Europe and the US are still miles apart. As even Americans acknowledged, the new conciliatory tone is purely superficial:
But underneath the bonhomie, tensions remained. Mr Rumsfeld refused to back away from his formulation that future conflicts will be managed by ad-hoc coalitions, rather than by the UN or Nato, a stance that caused consternation among German parliamentarians in the session.
He also pointedly differed from Ms Rice by failing to embrace further European integration, prompting one senior member of the US delegation to quip: "The speech was New Rumsfeld; the question-and-answer was Old Rumsfeld."
"[Mr] Rumsfeld's words played better than they read," said William Cohen, former defence secretary and Mr Rumsfeld's immediate predecessor. "The tone was different but the music is the same."
There are serious disagreements over Iran's nuclear plans (see that same articles for more background), where the Europeans still want to give diplomacy a chance. There are disagreements over Europe's plan to give up on its arm embargo on China. There are hidden, but real, disagreements about the European Union's increasingly serious efforts to build military capacity of its own (including its own military headquarters).
This translates into a weakening of the main Atlantic institutions:
- NATO is seriously threatened by the EU's growing military assertiveness
- the OSCE is in direct competition with the Council of Europe, a Europeans-only organisation which deals with the same issues AND has teeth, through the European Court of Human Rights which has the right to impose its decisions on all governments (including even Russia) - and which has the moral authority so that these decisions are usually implemented by the governments it shames.
- Europe is busy building its own high tech infrastructure, including the Galileo satellite system (a direct competitor to the GPS), its own transportation capacity with the Airbus A400M; and of course it dominates the commercial rocket launcher system with the Ariane 5.
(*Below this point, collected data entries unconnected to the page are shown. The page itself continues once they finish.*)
44.11], [1.65, 9.54, 43.27], [5.09, 9.54, 43.26], [4.36, 9.54, 41.41], [2.35, 9.54, 41.4], [1.63, 1.39, 40.53], [5.08, 1.4, 40.54], [4.36, 1.39, 38.69], [2.35, 1.39, 38.68], [1.63, 9.54, 37.81], [5.08, 9.54, 37.82], [4.36, 9.54, 35.97], [2.35, 9.54, 35.96], [1.63, 1.39, 35.08], [5.08, 1.4, 35.1], [4.36, 1.39, 33.25], [2.35, 1.39, 33.24], [1.63, 9.54, 32.36], [5.08, 9.54, 32.37], [4.33, 9.6, 30.54], [2.34, 9.62, 30.52], [1.65, 7.95, 29.76], [5.13, 7.97, 29.76], [4.22, 1.38, 27.65], [2.2, 1.4, 27.59], [1.67, 9.42, 26.88], [5.0, 9.54, 26.7]], "largest_force_eV_per_A": 0.045}, "notes_on_the_results": {"warnings": ["GdScO₃'s bare levels, and so the dipole, are those of its partly filled plane, and may be far from a real surface's. So may the line-up, where the crystals hardly bond."]}, "run_times": ["structure search with the learned potential PET-MAD and D3 (176 atoms): 314 s on 16 vCPUs (AMD EPYC).", "r²SCAN+rVV10 potentials and edges of a bulk crystal in our DFT code (20 atoms): 10 s on 16 vCPUs (AMD EPYC).", "HSE06 band edges of a bulk crystal in our DFT code (20 atoms): 62 s on 60 vCPUs (AMD EPYC).", "r²SCAN+rVV10 potentials and edges of a bulk crystal in our DFT code (4 atoms): 4 s on 16 vCPUs (AMD EPYC).", "HSE06 band edges of a bulk crystal in our DFT code (4 atoms): 13 s on 16 vCPUs (Intel Xeon).", "r²SCAN+rVV10 relaxation of a slab in our DFT code, 5 runs (80 to 176 atoms): 158 to 4,170 s each on 16 vCPUs (AMD EPYC, Intel Xeon).", "r²SCAN+rVV10 single point of a slab in our DFT code, 4 runs (80 to 176 atoms): 72 to 472 s each on 16 vCPUs (AMD EPYC, Intel Xeon).", "r²SCAN+rVV10 relaxation of a slab in our DFT code (96 atoms): 45 s on 16 vCPUs (AMD EPYC).", "r²SCAN+rVV10 single point of a slab in our DFT code (96 atoms): 75 s on 16 vCPUs (Intel Xeon)."]}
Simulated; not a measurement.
{"formula": "CaTaVIr2", "space_group": "I-4m2", "property": "plasma frequency and Fermi velocity", "method": {"name": "r²SCAN", "program": "The DFT code and BoltzTraP2 26.3.1", "known_error": "In our tests on 28 metals, its plasma frequencies missed the measured ones by 13% in the median and were mostly too high, most of all in the magnets Fe and FeSn, at 1.7 and 2.6 times the measured."}, "notes": ["BoltzTraP2 interpolated the bands from 525 irreducible k-points. The sums over the Fermi surface are at 300 K, without spin–orbit coupling. The plasma frequency is Drude's, unscreened. All electrons are taken to have one mean free path λ, which isn't calculated. Correlations that make electrons heavier are left out."], "structure": {"cell": {"a": 4.321, "c": 10.387}, "sites": [["Ca", "2a", 0, 0, 0], ["Ta", "2c", 0, 0.5, 0.25], ["V", "2d", 0, 0.5, 0.75], ["Ir", "4e", 0, 0, 0.3748]], "relaxed_in": "r²SCAN", "starting_structure": "a calculated one from the Alexandria database"}, "values": {"plasma_frequency_eV": 3.24, "rms_fermi_velocity_1e5_m_per_s": 3.36, "resistivity_times_mean_free_path_1e-16_ohm_m2": 17.1, "lowest_plasma_frequency_eV": 3.23, "highest_plasma_frequency_eV": 3.26, "resistivity_times_mean_free_path_along_best_axis_1e-16_ohm_m2": 14.5, "resistivity_times_mean_free_path_along_worst_axis_1e-16_ohm_m2": 18.9}, "ground_state": {"method": "r²SCAN", "program": "dft", "energy_above_hull_meV_per_atom": 77, "magnetic_order": "none"}, "notes_on_the_results": {"notes": ["The plasma frequency is 3.23 eV in the ab plane and 3.26 along c, with a root mean square of 3.24. On their own k-mesh, these sums have 0.69 states per eV and atom at the Fermi level.", "The resistivity times λ is 18.9 × 10⁻¹⁶ Ω m² in the ab plane and 14.5 along c, with a harmonic mean of 17.1."]}, "run_times": {"this_property": ["r²SCAN single point with band energies, 4 runs (5 atoms, 512 k-points): from 15 s (bands at 89 k-points) to 34 s (bands at 320 k-points) on 4 vCPUs (AMD EPYC), summing to 1.8 min.", "r²SCAN single point with band energies (5 atoms, 512 k-points, bands at 525 k-points): 10 s on 16 vCPUs (AMD EPYC).", "BoltzTraP2, band interpolation and Boltzmann transport, 3 runs (5 atoms, 4 bands): from 4 s (89 irreducible k-points) to 5 s (525 irreducible k-points) on 4 vCPUs (Intel Xeon), summing to 14 s.", "Together these used 11 vCPU-minutes."]}}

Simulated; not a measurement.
{"formula": "(NH4)4(UO2)2(C2O4)3(SCN)2·2H2O", "space_group": "P-1", "property": "electric field gradients and quadrupole couplings", "method": {"name": "r²SCAN+rVV10", "program": "dft", "known_error": "In our tests on 74 crystals, 83 quadrupole couplings of various elements lay typically 10% from the measured ones, and within 25% four times in five, though small ones can be far off."}, "notes": ["The gradients are for atoms at rest. Vzz is the tensor's principal value of largest size. A coupling is the size of eQVzz/h, for the isotope's tabulated quadrupole moment Q (Stone, IAEA, INDC(NDS)-0833, 2021). A site's number counts its element's sites in the structure's order. The gradients are calculated with harder PAW data than usual, which can change the gradients at elements other than U by about a tenth.", "Spin–orbit coupling is left out, which can move the gradients at and beside U. In our tests it moved some heavy elements' by next to nothing, and Bi's in Bi₂Se₃ by over half.", "Our tests had no ²H, and no ¹⁴N in a molecule. Where water or a CH₃, NH₃ or NH₄ group turns, a measured coupling is an average, and can be far smaller.", "The remaining notes are on the crystal's structure and ground state.", "With spin–orbit coupling a gap in r²SCAN+rVV10 is usually too narrow, so it needn't be nearer the real one than the gap without."], "caution": "Some of these results are doubtful; see the notes after them.", "structure": {"cell": {"a": 7.678, "b": 8.705, "c": 9.219, "alpha": 71.41, "beta": 92.57, "gamma": 90.87}, "sites": [["U", "2i", 0.2032, 0.2686, 0.3772], ["C", "2i", 0.0625, 0.6076, 0.1312], ["C", "2i", 0.1584, 0.7828, 0.3827], ["C", "2i", 0.2349, 0.5753, 0.0649], ["C", "2i", 0.4462, 0.9566, 0.5693], ["O", "2i", 0.0196, 0.4938, 0.2506], ["O", "2i", 0.0209, 0.2667, 0.9316], ["O", "2i", 0.0951, 0.1516, 0.2739], ["O", "2i", 0.2867, 0.6741, 0.9463], ["O", "2i", 0.3214, 0.3865, 0.4758], ["O", "2i", 0.3089, 0.4427, 0.143], ["O", "2i", 0.3014, 0.0199, 0.5757], ["O", "2i", 0.3982, 0.2093, 0.9793], ["O", "2i", 0.4903, 0.1693, 0.3367], ["N", "2i", 0.0295, 0.7662, 0.4519], ["N", "2i", 0.1757, 0.9975, 0.8689], ["N", "2i", 0.3445, 0.5031, 0.7303], ["H", "2i", 0.1009, 0.0986, 0.853], ["H", "2i", 0.1105, 0.8932, 0.9284], ["H", "2i", 0.2078, 0.9879, 0.7648], ["H", "2i", 0.2111, 0.5072, 0.7098], ["H", "2i", 0.2866, 1.0117, 0.9293], ["H", "2i", 0.2983, 0.2257, 0.0331], ["H", "2i", 0.3748, 0.3931, 0.813], ["H", "2i", 0.3804, 0.5946, 0.773], ["H", "2i", 0.4066, 0.5126, 0.6323], ["H", "2i", 0.5018, 0.7563, 0.969], ["S", "2i", 0.3316, 0.8061, 0.287]], "relaxed_in": "r²SCAN+rVV10", "starting_structure": "a calculated one from the Materials Project"}, "values": {"sites": {"U": {"Vzz_1e21_V_per_m2": 108, "asymmetry": 0.08, "Vzz_axis": "towards a neighbouring O"}, "C1": {"Vzz_1e21_V_per_m2": 4.64, "asymmetry": 0.33}, "C2": {"Vzz_1e21_V_per_m2": -5.09, "asymmetry": 0.08}, "C3": {"Vzz_1e21_V_per_m2": 4.56, "asymmetry": 0.32}, "C4": {"Vzz_1e21_V_per_m2": 4.65, "asymmetry": 0.13}, "O1": {"Vzz_1e21_V_per_m2": -10.0, "asymmetry": 0.94, "isotope": "17O", "quadrupole_coupling_size_MHz": 6.19, "highest_NQR_line_MHz": 1.65}, "O2": {"Vzz_1e21_V_per_m2": -13.2, "asymmetry": 0.29, "isotope": "17O", "quadrupole_coupling_size_MHz": 8.16, "highest_NQR_line_MHz": 2.41}, "O3": {"Vzz_1e21_V_per_m2": 0.54, "asymmetry": 0.63, "isotope": "17O", "quadrupole_coupling_size_MHz": 0.335, "highest_NQR_line_MHz": 0.094}, "O4": {"Vzz_1e21_V_per_m2": -13.9, "asymmetry": 0.2, "isotope": "17O", "quadrupole_coupling_size_MHz": 8.6, "highest_NQR_line_MHz": 2.56}, "O5": {"Vzz_1e21_V_per_m2": 0.6, "asymmetry": 0.64, "isotope": "17O", "quadrupole_coupling_size_MHz": 0.373, "highest_NQR_line_MHz": 0.105}, "O6": {"Vzz_1e21_V_per_m2": -10.7, "asymmetry": 0.82, "isotope": "17O", "quadrupole_coupling_size_MHz": 6.65, "highest_NQR_line_MHz": 1.81}, "O7": {"Vzz_1e21_V_per_m2": -10.4, "asymmetry": 0.83, "isotope": "17O", "quadrupole_coupling_size_MHz": 6.41, "highest_NQR_line_MHz": 1.74}, "O8": {"Vzz_1e21_V_per_m2": -13.4, "asymmetry": 0.87, "isotope": "17O", "quadrupole_coupling_size_MHz": 8.31, "highest_NQR_line_MHz": 2.25}, "O9": {"Vzz_1e21_V_per_m2": -11.2, "asymmetry": 0.63, "isotope": "17O", "quadrupole_coupling_size_MHz": 6.93, "highest_NQR_line_MHz": 1.95}, "N1": {"Vzz_1e21_V_per_m2": -2.68, "asymmetry": 0.16, "isotope": "14N", "quadrupole_coupling_size_MHz": 1.32, "highest_NQR_line_MHz": 1.05}, "N2": {"Vzz_1e21_V_per_m2": 0.73, "asymmetry": 0.83, "isotope": "14N", "quadrupole_coupling_size_MHz": 0.361, "highest_NQR_line_MHz": 0.345}, "N3": {"Vzz_1e21_V_per_m2": 0.61, "asymmetry": 0.49, "isotope": "14N", "quadrupole_coupling_size_MHz": 0.303, "highest_NQR_line_MHz": 0.264}, "H1": {"Vzz_1e21_V_per_m2": 2.91, "asymmetry": 0.02, "isotope": "2H", "quadrupole_coupling_size_MHz": 0.201, "highest_NQR_line_MHz": 0.152}, "H2": {"Vzz_1e21_V_per_m2": 2.56, "asymmetry": 0.01, "isotope": "2H", "quadrupole_coupling_size_MHz": 0.177, "highest_NQR_line_MHz": 0.133}, "H3": {"Vzz_1e21_V_per_m2": 2.69, "asymmetry": 0.01, "isotope": "2H", "quadrupole_coupling_size_MHz": 0.186, "highest_NQR_line_MHz": 0.14}, "H4": {"Vzz_1e21_V_per_m2": 2.63, "asymmetry": 0.0, "isotope": "2H", "quadrupole_coupling_size_MHz": 0.182, "highest_NQR_line_MHz": 0.136}, "H5": {"Vzz_1e21_V_per_m2": 3.0, "asymmetry": 0.02, "isotope": "2H", "quadrupole_coupling_size_MHz": 0.208, "highest_NQR_line_MHz": 0.157}, "H6": {"Vzz_1e21_V_per_m2": 4.02, "asymmetry": 0.1, "isotope": "2H", "quadrupole_coupling_size_MHz": 0.278, "highest_NQR_line_MHz": 0.215}, "H7": {"Vzz_1e21_V_per_m2": 2.44, "asymmetry": 0.01, "isotope": "2H", "quadrupole_coupling_size_MHz": 0.169, "highest_NQR_line_MHz": 0.127}, "H8": {"Vzz_1e21_V_per_m2": 2.94, "asymmetry": 0.01, "isotope": "2H", "quadrupole_coupling_size_MHz": 0.203, "highest_NQR_line_MHz": 0.153}, "H9": {"Vzz_1e21_V_per_m2": 3.13, "asymmetry": 0.01, "isotope": "2H", "quadrupole_coupling_size_MHz": 0.216, "highest_NQR_line_MHz": 0.163}, "H10": {"Vzz_1e21_V_per_m2": 3.46, "asymmetry": 0.12, "isotope": "2H", "quadrupole_coupling_size_MHz": 0.239, "highest_NQR_line_MHz": 0.186}, "S": {"Vzz_1e21_V_per_m2": 18.7, "asymmetry": 0.04, "isotope": "33S", "quadrupole_coupling_size_MHz": 31.4, "highest_NQR_line_MHz": 15.7}}}, "ground_state": {"method": "r²SCAN+rVV10", "program": "dft", "energy_above_hull_meV_per_atom": 74, "magnetic_order": "none"}, "notes_on_the_results": {"notes": ["Where the asymmetry is near 1, Vzz's sign and axis say little.", "The remaining notes are on the crystal's structure and ground state.", "In our tests on crystals of molecules, so narrow a gap in r²SCAN+rVV10 was typically 25 to 40% narrower than HSE06's, which may itself be too narrow."]}, "run_times": {"this_property": ["r²SCAN+rVV10 single point with electric field gradients (56 atoms, 72 k-points, 800 eV cutoff): 2.9 min on 16 vCPUs (Intel Xeon)."]}}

So, you've probably heard on your side of the Atlantic "Europe is just not relevant to the US anymore, the focus is more on the Pacific, China, India, and now the Arab world".
Well, guess what, the Europeans are increasingly saying the same: "the US are not so vital anymore to Europe, we are increasingly able to bear our burden and to assert our own interests".
It's a slow process, it's not going to happen overnight, but the two continents are really drifting apart.